With reference to the Ghab basin, where the present study has taken place, it is important to remember some distinctive features and geotectonic characteristics of the basin structure. First, the outer boundary of the Ghab pull-apart basin displays a strike-slip fault movement, which developed as part of a major sinistral transform along the northern DSFS in Syria. Second, the fault represents a remarkable deep-rooted structure that opened in response to a left step motion in the DSFS during the Pliocene and Holocene. Third, it has been demonstrated that the Ghab fault accommodates a significant part of active deformation along the Arabian-African plate boundary (Barazangi et al., 1993; Brew et al., 2001; Gomez et al., 2003). On the other hand, despite all the aforesaid tectonic field evidences, the record of instrumental seismicity of the concerned region including the Ghab and Missyaf fault segments appears quite poor with evident lack of important earthquake activity in the past century. Besides, GPS survey which was recently completed in western Syria has shown unexpected results revealing average geodetic velocity less than 0.6 mm/year, which seems quite a low value compared with the southern part of the DSFS (Alchalbi et al., 2010). These observations may be referred to the thought that the northern DSFS is actually passing through a temporal period of seismic quiescence. Thus, the low observed average of slip rate velocity and the scarceness of major earthquake occurrences along most segments of the northern DSFS in the last centuries appear to be in contradiction with the historical catalogue of the system (Ambraseys and Jackson, 1998).
Figure 5 shows notable radon increases with evident anomalous signatures trending in accordance with the trace of the fault zone. Such high radon signals are likely due to the presence of upward flow of soil gases through a permeable geological structure associated with the fault zone. This finding is consistent with the main purpose of this work, which aimed basically at attesting the sensitivity of soil gas radon as a potential tool to characterize fault structure. Although the ultimate results confirmed the existence of spatial relationship between the general trend of radon emissions and the probable trace of the rupture zone, the magnitude of soil radon values do not seem sufficient to determine the active nature of local tectonics along the concerned fault. In other words, considering the concentration values of the measured soil gas radon in this survey, it can be inferred that the general level of radon activity is relatively moderate with peak values of about 4-5 times higher than the estimated BG level. These moderate radon values appear to be in a general agreement with the recently obtained data of the near-field GPS measurements that show low level of slip-rate velocities along the plate boundary of the northern DSFS. Moreover, the modest levels of our soil gas radon concentration appear to be in harmony with the present day status of seismic quiescence, and they might be explained by the assumption of probable continued accumulation of interseismic strain along the fault system.
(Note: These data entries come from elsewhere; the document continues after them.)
ML estimates (not simulated directly).

With ML-r²SCAN, we obtain for amorphous SiO2-GeO2-Bi2O3-Ga2O3 (28.2 mol% GeO2, 9.4 mol% Bi2O3 and 8.2 mol% Ga2O3, balance SiO2) (remark: a learned potential made the glass) an εs of 7.0.

With ML-r²SCAN, we obtain for amorphous Ga40S38Ge13As9 (remark: a learned potential made the glass) an εs of 14.

Calculations on amorphous Ge33Ti31Te32K4 oxide with ML-r²SCAN (remark: a learned potential made the glass) yield an εs of 15.

Calculations on amorphous Hf0.57Al0.43O1.48N0.2 with ML-r²SCAN (remark: a learned potential made the glass) yield an εs of 16.

With ML-r²SCAN, we obtain for amorphous TiO2-Ta2O5-Bi2O3-Nb2O5 (19.4 mol% Ta2O5, 15.7 mol% Bi2O3 and 14.2 mol% Nb2O5, balance TiO2) (remark: a learned potential made the glass) an εs of 26.

With ML-r²SCAN, we obtain for amorphous Al39Si37Hf24 oxide (remark: a learned potential made the glass) an εs of 8.

Calculations on amorphous W72Zr28 oxide with ML-r²SCAN (remark: a learned potential made the glass) yield an εs of 12.

Calculations on amorphous Ga0.4Zn0.34In0.26O1.33 with ML-r²SCAN (remark: a learned potential made the glass) yield an εs of 13.

Calculations on amorphous Si0.73C0.27 (ρ = 2.618 g/cm³) with ML-r²SCAN (remark: a learned potential made the glass) yield an εs of 18.

Calculations on amorphous Al0.55La0.37Zr0.08O1.28N0.17 with ML-r²SCAN (remark: a learned potential made the glass) yield an εs of 17.

Calculations on amorphous B69Mg18Al13 oxide with ML-r²SCAN (remark: a learned potential made the glass) yield an εs of 5.1.

With ML-r²SCAN, we obtain for amorphous Y2O3-doped Ta2O5 (15 mol% Y2O3) (remark: a learned potential made the glass) an εs of 19.

Calculations on amorphous Bi64Al21Ca15 oxide with ML-r²SCAN (remark: a learned potential made the glass) yield an εs of 19.

With ML-r²SCAN, we obtain for amorphous Si0.71B0.2Al0.09O0.91N0.63 (remark: a learned potential made the glass) an εs of 5.6.

With ML-r²SCAN, we obtain for amorphous ZnO-In2O3-SiO2-SnO2 (22.7 mol% In2O3, 4.9 mol% SiO2 and 4.9 mol% SnO2, balance ZnO) (remark: a learned potential made the glass) an εs of 14.

With ML-r²SCAN, we obtain for amorphous In2O3-GeO2-SnO2-HfO2 (25.9 mol% SnO2, 23.5 mol% In2O3 and 17.3 mol% HfO2, balance GeO2) (remark: a learned potential made the glass) an εs of 14.

With ML-r²SCAN, we obtain for amorphous Al2O3-GeO2-SiO2 (31.6 mol% Al2O3 and 9.2 mol% SiO2, balance GeO2) (remark: a learned potential made the glass) an εs of 8.

With ML-r²SCAN, we obtain for amorphous Bi0.67Mg0.19B0.09La0.05O1.02N0.26 (remark: a learned potential made the glass) an εs of 23.

Calculations on amorphous MgO-doped GeO2 (16 mol% MgO) with ML-r²SCAN (remark: a learned potential made the glass) yield an εs of 7.2.

Calculations on amorphous P0.54Ta0.46O2.5 with ML-r²SCAN (remark: a learned potential made the glass) yield an εs of 11.

With ML-r²SCAN, we obtain for amorphous Si55B26Mg19 oxynitride with 11% N (remark: a learned potential made the glass) an εs of 5.2.

Calculations on amorphous C55Si19B15H11 at 2.698 g/cm³ with ML-r²SCAN (remark: a learned potential made the glass) yield an εs of 13.

With ML-r²SCAN, we obtain for amorphous Se47As31Al20Sb2 (remark: a learned potential made the glass) an εs of 12.

Calculations on amorphous Si37C33H19N11 at 1.949 g/cm³ with ML-r²SCAN (remark: a learned potential made the glass) yield an εs of 7.1.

Concerning the CV value which indicates the degree of radon homogeneity as a variable element in soil, a higher CV implies a lower degree of homogeneity and vice versa. As shown in Table 1, it can be noticed that the level of CV for the measured soil gas radon data appears quite low, with values ranging between 13-15%, and this reflects high homogeneity degree of soil gas radon. Such distinctive homogeneous level is most likely related to the compatible distribution and similar variations of soil gas radon concentration in all sampled stations along the fault zone. This result may possibly indicate that the selected sites of soil gas radon measurements are particularly located right on the trace of the assumed fault axis, which almost extends along the outer margin of the Ghab pull-apart basin. Lastly, from the perspective of the regional earthquake hazard assessment, the actual period of seismic quiescence and the apparent lack of instrumental seismicity may not reflect the realistic hazardous nature of the studied fault zone. On the contrary, they might be a precursory sign of probable high level of potential seismic hazard, particularly in terms of earthquake cycle and continual strain accumulation along the fault system.
Conclusion
Soil radon survey was carried out, during 2010 and 2011, in seven selected sites that are distributed along the bounding fault of the Ghab pull-apart basin in western Syria. The study region is presently marked by a temporal period of seismic quiescence with apparent lack of instrumental seismicity. The results of soil radon data presented herein revealed two separate levels, one represents the background level and the other indicates a distinctive group of anomalous values defined by the limits of the mean value plus-minus two standard deviations. The values of high radon anomalies showed evidences of spatial increases trending in accordance with the assumed trace of the concerned fault. This finding may suggest the usefulness of using soil gas radon technique as a sensitive indicator for mapping out underlying tectonic structures. Although these observations may point out that abnormal radon emissions could provide evidence of a spatial relationship with the trend and location of the rupture zone, they do not seem sufficient enough to demonstrate a reliable assessment regarding the active tectonic nature of the fault. In other words, the moderate level of radon concentration measured in this work seems to be consistent with the current status of seismic quiescence in the region and appears in a general agreement with the low level of slip-rate velocity obtained by the GPS investigations in NW Syria. Hence, such prevailing seismic conditions may possibly influence the rate of soil gas radon release and thereby reduce its level along the bounding fault of the Ghab basin. Finally, considering the viewpoint of regional seismic hazard, it is believed that the prevailing seismic quiescence which exceptionally characterized the system during the last century may indicate that the northern DSFS is presently locked and is accumulating interseismic strain. If so, this could be a warning sign for probable occurrence of large-magnitude earthquakes in the future.